> _What to work on_:
(a) In the metasnf thread, which modules were loaded on the Cedar cluster before the parallel tutorial was found to work?
(b) Do these statements agree with the metasnf thread? Answer yes or no for each and quote the deciding words exactly.
(i) The libgomp message appeared after the number of rows was raised to 100.
(ii) The first post proposes the doParallel package as an alternative.
(iii) pvelayudhan is certain that the output format of future::availableCores() is the same on every system.
(c) Why is pvelayudhan particularly suspicious about calls to future::availableCores() in the metasnf thread? Explain in one or two sentences.

> _Passage provided_:

+--

BRANCHlab / metasnf

Scalable subtyping with similarity network fusion
https://branchlab.github.io/metasnf/
Other
5 stars 0 forks source link

Just a little note about parallelization! #11

Closed apdlbalb closed 3 months ago

apdlbalb commented 3 months ago

Hello! I just wanted to mention that parallelization, as it is currently implemented in metasnf, doesn't seem to be compatible with the HPC architecture on SciNet. Future users may consider writing their R script with the doParallel package as an alternative!

pvelayudhan commented 3 months ago

Uh-oh! Did you happen to get a specific error message of some kind? metasnf uses the "future" packages for parallelization, e.g. https://future.apply.futureverse.org/. If it is really the case that the future packages flat out do not work on SciNet, I will reach out to them to see what's going on.

But it may also be that future itself works fine and there's something wrong with the way in which I've implemented it. I'm particularly suspicious about calls to future::availableCores(), that function is used to assess how many processes are available but I am not certain that its output format is identical on every system. I'll try seeing if I can get things working on the cedar cluster as well.

pvelayudhan commented 3 months ago

Giving it a go on the Cedar cluster (not Niagara or another SciNet one specifically, but also managed by DRAC), I've found that the parallel tutorial here: https://branchlab.github.io/metasnf/articles/parallel_processing.html seems to work just fine. This was after loading the StdEnv/2023 and r/4.3.1 modules, installing only devtools, metasnf, future, future.apply and whatever dependencies they come with.

I then raised the number of rows to 100 and encountered this issue:

libgomp: Thread creation failed: Resource temporarily unavailable

I tried requesting a bash session with some specific resource requirements:

srun -c 32 -N 1 --mem 32G --pty --x11 /bin/bash

Here things seem to work fine again. I will admit things seem pretty slow on this toy data but I'm not sure if that's what you're referring to as the issue.

I'm not entirely sure what is going on, but at the very least it does look like the future package does work on something SciNet adjacent.

Could you check to see if this code works for you? It's from the Future documentation:

library(future.apply)

+--

> _Dataset excerpts_:
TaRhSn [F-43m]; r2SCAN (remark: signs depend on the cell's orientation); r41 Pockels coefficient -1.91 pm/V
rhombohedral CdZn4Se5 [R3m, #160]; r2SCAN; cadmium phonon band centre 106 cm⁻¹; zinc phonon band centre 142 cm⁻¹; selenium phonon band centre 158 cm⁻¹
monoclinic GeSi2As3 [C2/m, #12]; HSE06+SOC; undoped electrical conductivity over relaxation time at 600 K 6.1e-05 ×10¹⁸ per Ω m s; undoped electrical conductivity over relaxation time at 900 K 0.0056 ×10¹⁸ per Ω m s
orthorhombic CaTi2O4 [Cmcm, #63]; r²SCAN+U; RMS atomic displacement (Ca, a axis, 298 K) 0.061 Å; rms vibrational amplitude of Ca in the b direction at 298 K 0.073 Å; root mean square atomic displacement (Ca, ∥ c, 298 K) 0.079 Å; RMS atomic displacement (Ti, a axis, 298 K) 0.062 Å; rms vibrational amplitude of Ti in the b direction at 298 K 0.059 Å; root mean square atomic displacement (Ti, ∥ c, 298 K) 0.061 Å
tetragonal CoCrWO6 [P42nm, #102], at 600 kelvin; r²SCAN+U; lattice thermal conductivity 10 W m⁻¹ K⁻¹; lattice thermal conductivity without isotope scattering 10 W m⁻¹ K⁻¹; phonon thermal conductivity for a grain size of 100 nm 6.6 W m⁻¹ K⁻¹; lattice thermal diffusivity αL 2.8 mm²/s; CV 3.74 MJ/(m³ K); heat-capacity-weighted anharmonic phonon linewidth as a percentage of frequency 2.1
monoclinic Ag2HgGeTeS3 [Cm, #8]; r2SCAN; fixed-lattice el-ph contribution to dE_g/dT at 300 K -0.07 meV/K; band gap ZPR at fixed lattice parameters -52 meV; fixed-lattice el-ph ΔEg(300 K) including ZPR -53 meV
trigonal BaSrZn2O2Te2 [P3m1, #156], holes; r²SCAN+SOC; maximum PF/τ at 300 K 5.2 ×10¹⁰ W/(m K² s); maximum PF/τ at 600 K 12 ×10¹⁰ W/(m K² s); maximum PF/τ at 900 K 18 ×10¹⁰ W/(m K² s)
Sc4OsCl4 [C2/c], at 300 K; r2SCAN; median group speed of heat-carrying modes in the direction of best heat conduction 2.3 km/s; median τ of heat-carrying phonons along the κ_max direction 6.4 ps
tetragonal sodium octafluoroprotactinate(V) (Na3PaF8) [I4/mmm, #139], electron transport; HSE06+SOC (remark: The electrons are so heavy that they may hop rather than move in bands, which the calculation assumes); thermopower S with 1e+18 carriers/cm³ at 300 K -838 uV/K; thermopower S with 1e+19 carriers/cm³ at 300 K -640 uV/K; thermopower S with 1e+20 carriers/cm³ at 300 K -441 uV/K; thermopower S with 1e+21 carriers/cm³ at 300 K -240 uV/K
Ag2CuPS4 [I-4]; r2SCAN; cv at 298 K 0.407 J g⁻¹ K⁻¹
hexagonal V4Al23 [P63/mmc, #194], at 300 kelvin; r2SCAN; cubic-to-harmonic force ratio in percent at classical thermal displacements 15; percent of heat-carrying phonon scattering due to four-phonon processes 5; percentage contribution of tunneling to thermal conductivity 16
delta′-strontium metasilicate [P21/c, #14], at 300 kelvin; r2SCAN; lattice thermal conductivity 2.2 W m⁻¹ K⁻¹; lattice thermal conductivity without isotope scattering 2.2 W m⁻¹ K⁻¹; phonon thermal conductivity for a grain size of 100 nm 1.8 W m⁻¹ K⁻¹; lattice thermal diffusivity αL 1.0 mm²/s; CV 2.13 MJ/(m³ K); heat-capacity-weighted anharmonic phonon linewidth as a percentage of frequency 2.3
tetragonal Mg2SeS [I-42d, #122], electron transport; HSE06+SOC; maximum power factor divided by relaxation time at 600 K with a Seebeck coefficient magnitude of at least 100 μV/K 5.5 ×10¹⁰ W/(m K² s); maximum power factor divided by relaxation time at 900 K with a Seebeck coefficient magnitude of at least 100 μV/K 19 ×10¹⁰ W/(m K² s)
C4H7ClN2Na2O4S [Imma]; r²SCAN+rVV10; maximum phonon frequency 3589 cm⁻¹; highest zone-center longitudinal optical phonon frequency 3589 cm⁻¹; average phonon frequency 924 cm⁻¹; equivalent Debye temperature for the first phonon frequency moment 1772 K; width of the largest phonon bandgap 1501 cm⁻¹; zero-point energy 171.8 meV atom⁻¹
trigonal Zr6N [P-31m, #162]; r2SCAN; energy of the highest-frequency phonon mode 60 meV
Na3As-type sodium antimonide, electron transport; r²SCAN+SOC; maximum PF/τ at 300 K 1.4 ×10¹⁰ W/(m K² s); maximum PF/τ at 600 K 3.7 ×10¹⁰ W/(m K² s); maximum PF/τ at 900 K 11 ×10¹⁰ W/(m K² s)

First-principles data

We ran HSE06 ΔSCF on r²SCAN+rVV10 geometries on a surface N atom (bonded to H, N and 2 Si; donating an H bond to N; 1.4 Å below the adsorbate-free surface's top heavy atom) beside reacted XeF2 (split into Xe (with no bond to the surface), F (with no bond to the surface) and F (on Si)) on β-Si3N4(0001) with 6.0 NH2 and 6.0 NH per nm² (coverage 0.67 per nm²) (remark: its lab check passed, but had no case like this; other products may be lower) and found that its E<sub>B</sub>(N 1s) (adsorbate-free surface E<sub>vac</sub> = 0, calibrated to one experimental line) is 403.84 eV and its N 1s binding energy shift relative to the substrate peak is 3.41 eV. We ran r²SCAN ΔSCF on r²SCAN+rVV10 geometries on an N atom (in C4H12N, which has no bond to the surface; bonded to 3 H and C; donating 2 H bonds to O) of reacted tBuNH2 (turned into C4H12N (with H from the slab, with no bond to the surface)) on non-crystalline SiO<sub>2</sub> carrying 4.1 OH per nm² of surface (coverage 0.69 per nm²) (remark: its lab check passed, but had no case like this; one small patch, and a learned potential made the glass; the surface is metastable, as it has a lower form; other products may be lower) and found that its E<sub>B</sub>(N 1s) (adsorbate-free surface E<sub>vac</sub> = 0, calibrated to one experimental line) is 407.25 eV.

+--

> _Task-by-task solutions_:
(a) StdEnv/2023 and r/4.3.1.

(b)
(i) Yes: "I then raised the number of rows to 100 and encountered this issue"
(ii) Yes: "Future users may consider writing their R script with the doParallel package as an alternative!"
(iii) No: "I am not certain that its output format is identical on every system"

(c) The function is used to assess how many processes are available, but pvelayudhan is not certain that its output format is identical on every system.